Mercifully, Reinhardt’s son Sacha had survived, and mother and child were soon reunited. Reinhardt would marry again, and lived in the United States until she was 92 when she moved to Israel where Sacha worked as a professor of sociology.
When the movie Schindler’s List was released in 1993, Reinhardt was initially unable to watch it.
“The memory was still too fresh," she said. “I didn't want to go through it all again. After the war I felt that part of my life had ended, that I was no longer myself and that I had to start over. It was as if my life had only begun after the war. For me the war was such a big break that I felt like I wasn't myself. I did see the film in the end, but I didn't feel like one of the prisoners, if only because they were all dressed too decently. I didn't see myself as one of them. It's like I wasn't myself.”

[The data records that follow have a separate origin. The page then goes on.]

Within r2SCAN+U, Fe2AsF3 (#119) is found to have a spin polarisation of the current along its most favourable direction of 0.0 %, a largest altermagnetic band splitting of 0.00 eV, an avg. altermagnetic splitting ΔE_avg of 0.000 eV and an altermagnetic (AM) stabilisation energy ΔE = min(E_non-AM) − min(EAM) of -201.1 meV per magnetic atom.
Within r2SCAN+U, LiFeMoO4Cl (P21/m) is found to have a spin polarisation of the current along its most favourable direction of 0.0 %, a largest altermagnetic band splitting of 0.00 eV and an avg. altermagnetic splitting ΔE_avg of 0.000 eV.
Within r2SCAN, BaNd2CuO5 (#127) is found to have a spin polarisation of the current along its most favourable direction of 0.0 %, a largest altermagnetic band splitting of 0.00 eV, an avg. altermagnetic splitting ΔE_avg of 0.000 eV and an altermagnetic (AM) stabilisation energy ΔE = min(E_non-AM) − min(EAM) of -1.5 meV per magnetic atom.
cesium chromium tribromide (#15) was studied in r2SCAN+U+rVV10, where its spin polarisation of the current along its most favourable direction equals 0.0 %, its largest altermagnetic band splitting equals 0.00 eV, its avg. altermagnetic splitting ΔE_avg equals 0.000 eV and its altermagnetic (AM) stabilisation energy ΔE = min(E_non-AM) − min(EAM) equals -0.2 meV per magnetic atom.
Mn2O3(OH) (#4) was studied in r2SCAN+U, where its spin polarisation of the current along its most favourable direction equals 0.0 %, its largest altermagnetic band splitting equals 0.00 eV, its avg. altermagnetic splitting ΔE_avg equals 0.000 eV and its altermagnetic (AM) stabilisation energy ΔE = min(E_non-AM) − min(EAM) equals -83.1 meV per magnetic atom.
Within r2SCAN+U, FeSbO3 (#160) is found to have a spin polarisation of the current along its most favourable direction of 0.0 %, a largest altermagnetic band splitting of 0.00 eV and an avg. altermagnetic splitting ΔE_avg of 0.000 eV.
MgMnO3 (R3c) was studied in r2SCAN+U, where its spin polarisation of the current along its most favourable direction equals 0.0 %, its largest altermagnetic band splitting equals 0.00 eV, its avg. altermagnetic splitting ΔE_avg equals 0.000 eV and its altermagnetic (AM) stabilisation energy ΔE = min(E_non-AM) − min(EAM) equals -32.7 meV per magnetic atom.
Within r2SCAN+U, yavapaiite-type BaMo(PO4)2 is found to have a spin polarisation of the current along its most favourable direction of 0.0 %, a largest altermagnetic band splitting of 0.00 eV and an avg. altermagnetic splitting ΔE_avg of 0.000 eV.
Within r2SCAN+rVV10, K2CuMnCl6 (#55) is found to have a spin polarisation of the current along its most favourable direction of 0.0 %, a largest altermagnetic band splitting of 0.00 eV, an avg. altermagnetic splitting ΔE_avg of 0.000 eV and an altermagnetic (AM) stabilisation energy ΔE = min(E_non-AM) − min(EAM) of -39.0 meV per magnetic atom.
BaRuCl6 (#166) was studied in r2SCAN+rVV10, where its spin polarisation of the current along its most favourable direction equals 0.0 %, its largest altermagnetic band splitting equals 0.00 eV and its avg. altermagnetic splitting ΔE_avg equals 0.000 eV.
Within r2SCAN, CsCu2F6 (I41/amd) is found to have a spin polarisation of the current along its most favourable direction of 96 %, a largest altermagnetic band splitting of 0.58 eV, an avg. altermagnetic splitting ΔE_avg of 0.188 eV and an altermagnetic (AM) stabilisation energy ΔE = min(E_non-AM) − min(EAM) of 10.2 meV per magnetic atom.
Within r2SCAN+rVV10, ScCrN2 (C2/m) is found to have a spin polarisation of the current along its most favourable direction of 0.0 %, a largest altermagnetic band splitting of 0.00 eV and an avg. altermagnetic splitting ΔE_avg of 0.000 eV.
LiCuMnSe2 (P21/m) was studied in r2SCAN, where its spin polarisation of the current along its most favourable direction equals 0.0 %, its largest altermagnetic band splitting equals 0.00 eV and its avg. altermagnetic splitting ΔE_avg equals 0.000 eV.
Within r2SCAN, KCuCr2Se4 (#5) is found to have a spin polarisation of the current along its most favourable direction of 0.0 %, a largest altermagnetic band splitting of 0.00 eV, an avg. altermagnetic splitting ΔE_avg of 0.000 eV and an altermagnetic (AM) stabilisation energy ΔE = min(E_non-AM) − min(EAM) of -3.2 meV per magnetic atom.
Within r2SCAN+rVV10, Na2AgHgCl6 (#14) is found to have a spin polarisation of the current along its most favourable direction of 0.0 %, a largest altermagnetic band splitting of 0.00 eV, an avg. altermagnetic splitting ΔE_avg of 0.000 eV and an altermagnetic (AM) stabilisation energy ΔE = min(E_non-AM) − min(EAM) of -6.5 meV per magnetic atom.
Li2RuSbO6 (#34) was studied in r2SCAN, where its spin polarisation of the current along its most favourable direction equals 0.0 %, its largest altermagnetic band splitting equals 0.00 eV, its avg. altermagnetic splitting ΔE_avg equals 0.000 eV and its altermagnetic (AM) stabilisation energy ΔE = min(E_non-AM) − min(EAM) equals -24.7 meV per magnetic atom.
Within r2SCAN, Mn2TlAsTe (#99) is found to have a spin polarisation of the current along its most favourable direction of 0.0 %, a largest altermagnetic band splitting of 0.00 eV, an avg. altermagnetic splitting ΔE_avg of 0.000 eV and an altermagnetic (AM) stabilisation energy ΔE = min(E_non-AM) − min(EAM) of -2.4 meV per magnetic atom.
vanadium sesquioxide (#73) was studied in r2SCAN+U, where its spin polarisation of the current along its most favourable direction equals 0.0 %, its largest altermagnetic band splitting equals 0.00 eV and its avg. altermagnetic splitting ΔE_avg equals 0.000 eV.
Sr2CoInO5 (#46) was studied in r2SCAN, where its spin polarisation of the current along its most favourable direction equals 0.0 %, its largest altermagnetic band splitting equals 0.00 eV, its avg. altermagnetic splitting ΔE_avg equals 0.000 eV and its altermagnetic (AM) stabilisation energy ΔE = min(E_non-AM) − min(EAM) equals -1.6 meV per magnetic atom.
vanadium oxydibromide (#40) was studied in r2SCAN+U+rVV10, where its spin polarisation of the current along its most favourable direction equals 0.0 %, its largest altermagnetic band splitting equals 0.00 eV, its avg. altermagnetic splitting ΔE_avg equals 0.000 eV and its altermagnetic (AM) stabilisation energy ΔE = min(E_non-AM) − min(EAM) equals -0.4 meV per magnetic atom.
Within r2SCAN, MnFeCu2P2 (P4222) is found to have a spin polarisation of the current along its most favourable direction of 0.0 %, a largest altermagnetic band splitting of 0.00 eV, an avg. altermagnetic splitting ΔE_avg of 0.000 eV and an altermagnetic (AM) stabilisation energy ΔE = min(E_non-AM) − min(EAM) of -5.3 meV per magnetic atom.
cobaltkieserite (CoSO4·H2O) was studied in r2SCAN, where its spin polarisation of the current along its most favourable direction equals 0.0 %, its largest altermagnetic band splitting equals 0.00 eV, its avg. altermagnetic splitting ΔE_avg equals 0.000 eV and its altermagnetic (AM) stabilisation energy ΔE = min(E_non-AM) − min(EAM) equals -4.7 meV per magnetic atom.
Within r2SCAN+U, NiMnO3 (#161) is found to have a spin polarisation of the current along its most favourable direction of 0.0 %, a largest altermagnetic band splitting of 0.00 eV, an avg. altermagnetic splitting ΔE_avg of 0.000 eV and an altermagnetic (AM) stabilisation energy ΔE = min(E_non-AM) − min(EAM) of -23.1 meV per magnetic atom.
Within r2SCAN+rVV10, CdMnTe2 (#160) is found to have a spin polarisation of the current along its most favourable direction of 0.0 %, a largest altermagnetic band splitting of 0.00 eV and an avg. altermagnetic splitting ΔE_avg of 0.000 eV.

{"compound": "Ba2CrMnO6", "space_group": "P-3m1", "method": "GGA-PBE", "length of lattice vector a [Å]": 5.797, "lattice constant c [Å]": 4.766, "mass density [g cm⁻³]": 5.719, "mean nearest-neighbour distance [Å]": 2.119, "min. Ba–1NN distance [Å]": 2.903, "longest center-to-vertex distance in the Ba coordination polyhedron [Å]": 3.034}
{"compound": "HfPdSi", "space_group": "Pnma", "method": "GGA-PBE", "length of lattice vector a [Å]": 6.601, "unit-cell parameter b [Å]": 3.894, "lattice constant c [Å]": 7.610, "mass density [g cm⁻³]": 10.63, "mean nearest-neighbour distance [Å]": 2.578, "min. Pd–1NN distance [Å]": 2.495, "expt.": "a = 6.57, b = 3.874, c = 7.565 Å (diffraction, on the paper's own axes)"}
{"compound": "Na3Li2F5", "space_group": "R-3m", "system": "+3% uniaxial strain along [0001]", "method": "GGA-PBEsol", "length of lattice vector a [Å]": 3.073, "lattice constant c [Å]": 39.52, "mass density [g cm⁻³]": 2.742, "mean nearest-neighbour distance [Å]": 2.179, "min. Li–1NN distance [Å]": 2.114, "longest center-to-vertex distance in the Li coordination polyhedron [Å]": 2.114}
{"compound": "La2Ni3Si2", "space_group": "P21/c", "method": "GGA-PBE", "length of lattice vector a [Å]": 6.840, "unit-cell parameter b [Å]": 6.261, "lattice constant c [Å]": 12.17, "conventional unit-cell parameter β [deg]": 91.40, "expt.": "a = 6.879, b = 6.217, c = 12.214 Å (own structure type, monoclinic, single crystal, 300 K, P21/c setting, single-crystal XRD, on the paper's own axes)"}
{"compound": "HfZrSn2Se8", "space_group": "C2", "system": "-2% biaxial strain parallel to (010)", "method": "GGA-PBEsol", "length of lattice vector a [Å]": 7.991, "unit-cell parameter b [Å]": 11.11, "lattice constant c [Å]": 7.994, "mass density [g cm⁻³]": 5.330, "mean nearest-neighbour distance [Å]": 2.529, "min. Sn–1NN distance [Å]": 2.552}
{"compound": "HfSn3O8", "space_group": "P-4m2", "system": "under 4 GPa", "method": "GGA-PBE", "length of lattice vector a [Å]": 3.576, "lattice constant c [Å]": 10.75, "mass density [g cm⁻³]": 8.002, "mean nearest-neighbour distance [Å]": 2.045, "min. O–1NN distance [Å]": 2.034, "longest center-to-vertex distance in the O coordination polyhedron [Å]": 2.052}
{"compound": "TiGeO4", "space_group": "F-43m", "system": "under 6 GPa", "method": "r²SCAN", "length of lattice vector a [Å]": 8.026, "mass density [g cm⁻³]": 2.371, "min. Ti–1NN distance [Å]": 1.769, "longest center-to-vertex distance in the Ti coordination polyhedron [Å]": 1.769, "volume change [%]": -4.938}
{"compound": "Ga2AlSb3", "space_group": "Imm2", "system": "under 6 GPa", "method": "GGA-PBE", "length of lattice vector a [Å]": 4.267, "unit-cell parameter b [Å]": 12.76, "lattice constant c [Å]": 5.992, "mass density [g cm⁻³]": 5.414, "mean nearest-neighbour distance [Å]": 2.600, "min. Ga–1NN distance [Å]": 2.598}
{"compound": "ZrMo2O8", "space_group": "P-3m1", "method": "PBE+D3(BJ)", "length of lattice vector a [Å]": 5.924, "lattice constant c [Å]": 5.830, "mass density [g cm⁻³]": 3.853, "mean nearest-neighbour distance [Å]": 1.792, "expt.": "ZrMo2O8 (monoclinic, C2/c): density = 4.771 g/cm³ (powder, X-ray density, X-ray diffraction)"}
{"compound": "MgZnO2", "space_group": "P3m1", "method": "GGA-PBEsol", "length of lattice vector a [Å]": 3.264, "lattice constant c [Å]": 10.29, "mass density [g cm⁻³]": 4.258, "mean nearest-neighbour distance [Å]": 1.973}
{"compound": "triclinic NiV2O6", "system": "uniaxial strain ∥ [001]: -1%", "method": "GGA-PBEsol", "length of lattice vector a [Å]": 4.755, "unit-cell parameter b [Å]": 7.074, "lattice constant c [Å]": 8.600, "mass density [g cm⁻³]": 4.535, "mean nearest-neighbour distance [Å]": 1.727, "min. V–1NN distance [Å]": 1.627, "expt.": "NiV2O6 (P-1): a = 4.789, b = 7.162, c = 8.816 Å (powder, X-ray diffraction, on the paper's own axes)"}
{"compound": "ordered Hf0.5Ti0.5Si2", "space_group": "F222", "system": "under 5 GPa", "method": "GGA-PBE", "length of lattice vector a [Å]": 4.886, "unit-cell parameter b [Å]": 8.351, "lattice constant c [Å]": 8.709, "mass density [g cm⁻³]": 6.330, "mean nearest-neighbour distance [Å]": 2.576, "min. Ti–1NN distance [Å]": 2.606}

{"formula": "Ga2Te5", "sg": "I4/m", "xc": "r²SCAN+rVV10", "rms vibrational amplitude of gallium in the c direction at 298 K [Å]": 0.095, "rms displacement of Ga perpendicular to c at 298 K [Å]": 0.122, "rms vibrational amplitude of tellurium in the c direction at 298 K [Å]": 0.109, "rms displacement of Te perpendicular to c at 298 K [Å]": 0.115}
{"formula": "2H-molybdenum disulfide", "xc": "r²SCAN+rVV10 and r²SCAN", "Raman shift Δν̃ of the most intense peak [1/cm]": 385, "area fraction of the most intense Raman line in per cent": 51, "absolute Raman efficiency of the dominant peak [×10⁻⁹ per cm per sr]": 2000, "Raman scattering efficiency dS/dΩ summed over all modes [×10⁻⁹ per cm per sr]": 4000, "mean optical dielectric constant": 11.70, "experiment": "electronic permittivity 15.2 (single crystal, in the basal plane, oscillator fit to polarized infrared reflectance)"}
{"formula": "α-NiS", "sg": "P63/mmc", "xc": "r2SCAN meta-GGA", "energy above the convex hull [meV/atom]": 0.0, "cohesive energy per atom [eV atom⁻¹]": 4.29, "D_calc [g/cm³]": 5.37, "experiment": "density 5.5 g/cm³ (NiAs type); NiS (phase not stated): cohesive energy 189 kcal/mol, or 4.1 eV per atom"}
{"formula": "barium hexaboride (BaB6)", "sg": "Pm-3m", "xc": "r2SCAN meta-GGA", "volume [Å3/atom]": 11.1, "experiment": "volume 11.11 Å³/atom (diffraction)"}
{"formula": "Heusler Cu2ZrAl", "sg": "Fm-3m", "xc": "r2SCAN meta-GGA", "rms Fermi velocity [×10⁶ m/s]": 0.75, "logarithmic average phonon frequency ω_log [meV]": 13, "α²F(ω)/ω-weighted RMS phonon energy [meV]": 17, "EPC constant λ × second moment of the phonon energy ⟨ω²⟩ [meV²]": 110, "phonon energy at which the cumulative electron-phonon coupling λ(ω) reaches half its total [meV]": 11, "high-energy cut-off of the phonon spectrum [meV]": 36}
{"formula": "barium tetragermanate-type BaSi4O9", "sg": "P321", "case": "at 600 kelvin", "xc": "r2SCAN meta-GGA", "phonon frequency at which cumulative κ_lat reaches 50% of the total [1/cm]": 96, "phonon frequency at which cumulative κ_lat reaches 90% of the total [1/cm]": 447}
{"formula": "HfNb(PO4)3", "sg": "R3c", "case": "electrons", "xc": "r²SCAN with spin–orbit coupling", "S at carrier concentration 1e+18 cm⁻³ and T = 900 K [uV/K]": -782, "S at carrier concentration 1e+19 cm⁻³ and T = 900 K [uV/K]": -583, "S at carrier concentration 1e+20 cm⁻³ and T = 900 K [uV/K]": -384, "S at carrier concentration 1e+21 cm⁻³ and T = 900 K [uV/K]": -182}
{"formula": "Li6Zr2O7", "sg": "C2/c", "xc": "r2SCAN meta-GGA", "high-frequency edge of the phonon DOS [1/cm]": 819, "⟨ωph⟩ [1/cm]": 369, "Debye temperature from the mean phonon frequency [K]": 709, "width of the largest phonon bandgap [1/cm]": 63, "ZPE [meV/atom]": 68.7, "specific isochoric heat capacity cv at T = 298 K [J g⁻¹ K⁻¹]": 0.845}
{"formula": "DyTiO3Cl", "sg": "C2/m", "case": "at 600 kelvin", "xc": "r2SCAN meta-GGA", "50% quantile of the κL-weighted phonon frequency distribution for a 100 nm grain size [1/cm]": 70, "90% quantile of the κL-weighted phonon frequency distribution for a 100 nm grain size [1/cm]": 405}
{"formula": "La2GeI2", "sg": "R-3m", "case": "hole carriers", "xc": "HSE06 with spin–orbit coupling", "S at carrier concentration 1e+18 cm⁻³ and T = 900 K [uV/K]": -216, "S at carrier concentration 1e+19 cm⁻³ and T = 900 K [uV/K]": 15, "S at carrier concentration 1e+20 cm⁻³ and T = 900 K [uV/K]": 364, "S at carrier concentration 1e+21 cm⁻³ and T = 900 K [uV/K]": 192}
{"formula": "BeGeN2", "sg": "Pna21", "case": "at 300 kelvin", "xc": "r2SCAN meta-GGA", "lattice contribution to the thermal conductivity along a within one grain of size 100 nm [W/mK]": 20, "κL along b in a single 100 nm grain [W/mK]": 20, "lattice thermal conductivity along the c axis within a single 100 nm grain [W/mK]": 21}
{"formula": "CsOsF8", "sg": "P4/nmm", "xc": "r2SCAN meta-GGA", "high-frequency edge of the phonon DOS [1/cm]": 660, "⟨ωph⟩ [1/cm]": 310, "Debye temperature from the mean phonon frequency [K]": 594, "width of the largest phonon bandgap [1/cm]": 116, "ZPE [meV/atom]": 57.6, "specific isochoric heat capacity cv at T = 298 K [J g⁻¹ K⁻¹]": 0.416}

At the Tersoff (force field) level, Ge shows a volume of 23 Å³ per atom. When it is measured, the volume is 22.63 Å³/atom (298 K, diffraction).
At the LDA level, a two-dimensional structure of monoclinic Ge5SiP6 [Cm] (layer number N = 1) shows an EA of 4.2 eV.
According to PBE, tetragonal Ag2AlF5 [P4/mmm] (remark: doubtful: the cell is unstable against strain in DFT) has a c44 of 2.72 GPa and a VRH Poisson's ratio of 0.382.
According to HSE06, the (10-10) surface plane of hexagonal NaSnSb [P6_3mc] (7.5 Å thick layer) has a vacuum work function of 3.5 eV.
At the PBEsol level, a neutral Zr vacancy in ZrTiSi2 [Pmn21] (32-atom cell, from the pure elements) (remark: doubtful: it includes the strain energy of another functional's geometry) shows a formation enthalpy of 4.3 eV.
According to LDA, a neutral vacancy on the Zn sublattice (V_{Zn}) (site 3 of 3) in trigonal Cd3Zn3S5Se [P3m1] (36-atom supercell, referenced to the pure elements) (remark: doubtful: it includes the strain energy of another functional's geometry) has a formation enthalpy of 4.2 eV.
At the PBEsol level, the (100) surface plane of orthorhombic Mg3RuC4 [Immm] (6.8 Å thick layer) shows a vacuum work function of 3.6 eV.
According to r2SCAN, C-site N (N_{C}) in rhombohedral Zr3C2 [R-3c] (N doping level: 6.25%) has a lattice parameter a of 5.742 Å, a unit-cell parameter c of 16.20 Å, an average of the 6 shortest interatomic distances from the doping site of 2.317 Å and a volumetric strain based on volume per atom of -0.430 %.
According to PBE+D3(BJ), monoclinic NbWS2Se2 [Cm] has a density of states within about 0.2 eV of the Fermi energy of 0.489 states/eV per atom.
At the LDA level, W-site Nb (Nb_{W}) (site 2 of 2) in orthorhombic W2MoVS8 [Pmm2] (1-in-4 replacement) shows a density of states within about 0.4 eV of the Fermi energy of 0.316 states/eV per atom, a cell spin magnetic moment of 0.000 μ_B and a highest spin magnetic moment among all atomic sites of 0.000 μ_B.
According to PBE, a two-dimensional structure of Hf2ZrS3Se3 has an E_vac − E_VBM of 5.8 eV.
According to WC, δ-TiH2 [Fm-3m] has a density of states within about 0.4 eV of the Fermi energy of 0.470 states/eV per atom.
According to PBEsol, trigonal Ag8OF3 [P-3m1] has a volume of 14 Å³ per atom.
According to PBE, the (010) surface plane of orthorhombic YSc2N3 [Immm] (7.0 Å thick layer) has a calculated band gap Eg of 0.2 eV.
At the PBE level, the (11-20) surface plane of trigonal MgHgZn2O4 [P3m1] (6.7 Å thick layer) shows a calculated Eg^dir of 1.018 eV.
At the r²SCAN+rVV10 level, tetragonal Al2AsN [P4/mmm] shows a volume of 13 Å³ per atom.
According to PBEsol, Ag substituting for Au in AuInSn2 [P4mm] (25% Ag) has a lattice parameter a of 3.343 Å, a unit-cell parameter c of 8.322 Å, an average of the 8 shortest interatomic distances from the doping site of 2.989 Å and a volumetric strain based on volume per atom of -0.143 %.
At the LDA level, Ga-site Pb (Pb_{Ga}) in cubic Ga4Sb3P [P-43m] (1-in-16 replacement) (remark: doubtful: it includes the strain energy of another functional's geometry) shows a substitution energy E_sub of 1.3 eV.
According to PET-OMat-S (machine-learned potential), the (11-20) surface of TiNiSi4 [R-3m] (5.5 Å film) has a specific surface energy of 1.4 J m-2.
At the HSE06@PBE level, rhombohedral InAlO3 [R32] shows a calculated maximum gap around the Fermi energy of 3.904 eV and a calculated energy separation between the highest filled and lowest empty states of 3.904 eV.
At the PBE+D3(BJ) level, monoclinic W3MoS6Te2 [Pm] shows a formation enthalpy of -0.7 eV atom⁻¹.
At the AM05 level, orthorhombic K2NaLiAu4S4 [Imm2] (remark: doubtful: it includes the strain energy of another functional's geometry) shows a formation enthalpy of -0.6 eV atom⁻¹.
At the PBEsol level, Y substituting for Gd in GdBi2O4I [P4/mmm] (1 in 4) shows a substitution energy E_sub of -0.2 eV.
According to PBEsol, Ti8Al2C3N3 [P3m1] has a density of states within about 0.4 eV of the Fermi energy of 0.437 states/eV per atom.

First-principles data

According to DFT (PBE), a slab model of the (111) surface of AuGa2 (thickness of about 14 Å, with substitution of the outermost Ga by Sb) has a work function of 4.3 eV.

At the DFT (PBE) level, a (10-10)-oriented Pb2SnSeTe2 surface (P-3m1, No. 164) (slab thickness = 3.9 Å) shows a work function of 4.0 eV.

According to DFT (PBEsol), the (010) surface of LiAuAsCl (Pmmn) (14.3 Å film) has a work function of 4.9 eV.

According to DFT (PBE), a (1 1 0)-oriented Fe2CoPd surface (P4/mmm, No. 123) (slab thickness = 5.8 Å) has a work function of 4.7 eV.

According to DFT (r2SCAN), a (1 0 0)-oriented HfTiGe2Si2 surface (C2, No. 5) (slab thickness = 6.6 Å) has a work function of 4.2 eV.

At the DFT (PBE) level, a (10-10)-oriented InAl2 surface (P-3m1, No. 164) (slab thickness = 8.0 Å) shows a work function of 4.0 eV.

According to DFT (LDA), a sheet of Bi3Se4 (R-3m) (1 layer) has a work function of 4.8 eV.

According to revPBE+D3(BJ), a (1 0 1)-oriented CuO surface (P42/mmc, No. 131) (slab thickness = 5.1 Å) has a work function of 5.6 eV. Experimentally, CuO (C2/c) has a work function of 5.34 eV (photoelectric threshold of semiconductor, surface possibly not fully clean).

At the PBEsol+D3(BJ) level, a (11-20)-oriented InGaNSb surface (R3m, No. 160) (slab thickness = 9.7 Å) shows a work function of 4.3 eV.

According to DFT (PBE), the (10-10) surface of δ′-NbN (P63/mmc) (7.7 Å film) has a work function of 3.6 eV. In the lab, NbN (phase not stated) shows a work function of 3.92 eV.

According to optB88-vdW, a freestanding sheet of TiSnS4 (C2/m, No. 12) (2 monolayers) has a work function of 6.6 eV.

According to DFT (PBEsol), a (0 0 1)-oriented Ru3Rh surface (Cmcm, No. 63) (slab thickness = 6.5 Å) has a work function of 5.3 eV.

At the DFT (PBEsol) level, a slab model of the (001) surface of HfC (thickness of about 14 Å, with substitution of the outermost Hf by Ti) shows a work function of 4.8 eV.

According to DFT (PBEsol), a (0001)-oriented Li2AuP surface (P63/mmc, No. 194) (slab thickness = 3.9 Å) has a work function of 1.6 eV.

At the DFT (PBEsol) level, a (1 1 0)-oriented WMoN surface (I41md, No. 109) (slab thickness = 6.0 Å) shows a work function of 4.3 eV.

According to DFT (LDA), a (1 0 0)-oriented Pd2PtCo3O6 surface (C2/m, No. 12) (slab thickness = 6.3 Å) has a work function of 5.7 eV.

At the DFT (PBEsol) level, the (010) surface of LuYNi2In (Amm2) (5.7 Å film) shows a work function of 3.7 eV.

At the r2SCAN+rVV10 level, the (100) surface of LaRhSi3 (I4mm) (8.6 Å film) shows a work function of 4.1 eV.

According to rev-vdW-DF2, a (0 0 1)-oriented MoPt2-type VPt2 surface (slab thickness = 16.8 Å) has a work function of 5.5 eV.

At the DFT (PBEsol) level, a (11-20)-oriented WC-type MoN surface (slab thickness = 4.3 Å) shows a work function of 4.2 eV. As measured, MoN (phase not stated) has a work function of 5.33 eV (capacitor top electrode material).

According to DFT (PBE), the (11-20) surface of HfNbCN (P3m1) (6.2 Å film) has a work function of 3.7 eV.

At the DFT (PBE) level, a (1 0 0)-oriented WCoSi surface (Pnma, No. 62) (slab thickness = 9.0 Å) shows a work function of 4.8 eV.

According to DFT (PBE), a (1 1 0)-oriented Ru2PtCoAl2 surface (P4mm, No. 99) (slab thickness = 8.2 Å) has a work function of 4.8 eV.

According to DFT (PBE), the (001) surface of rock-salt TiN (Fm-3m) (8.5 Å film) has a work function of 2.8 eV. Experimentally, TiN (Fm-3m) has a work function of 4.7 eV.

At the DFT (PBE) level, the (1 1 1) surface plane of awaruite (Ni3Fe) (slab thickness = 8.2 Å) shows a work function of 5.0 eV.

At the DFT (r2SCAN) level, a (1 1 0)-oriented AgNiCuAl surface (P4mm, No. 99) (slab thickness = 8.2 Å) shows a work function of 4.5 eV.

According to DFT (PBEsol), a (1 1 0)-oriented anatase IrO2 surface (I41/amd, No. 141) (slab thickness = 6.8 Å) has a work function of 5.8 eV.

At the DFT (PBE) level, a (11-20)-oriented CuZn surface (R-3m, No. 166) (slab thickness = 7.9 Å) shows a work function of 4.1 eV.

At the r2SCAN+rVV10 level, a (0 0 1)-oriented MgPb surface (C2/m, No. 12) (slab thickness = 5.4 Å) shows a work function of 4.1 eV.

Of Schindler himself, Reinhardt was always aware of the complexity of his character.
“He wasn't an angel," she recalled, "we knew he belonged to the SS. He was of high rank. They often went out drinking at night. But obviously he couldn't bear to see what they were doing to us. Some say he may have just seen that Germany was losing the war. And maybe he just wanted to improve his own situation. I didn't see it that way. To me, he was a man who was risking his life all the time by doing what he was doing.”
“Why weren't there more Nazis like him?” Reinhardt once asked. “He was a ‘mensch’. He probably had a heart of gold.”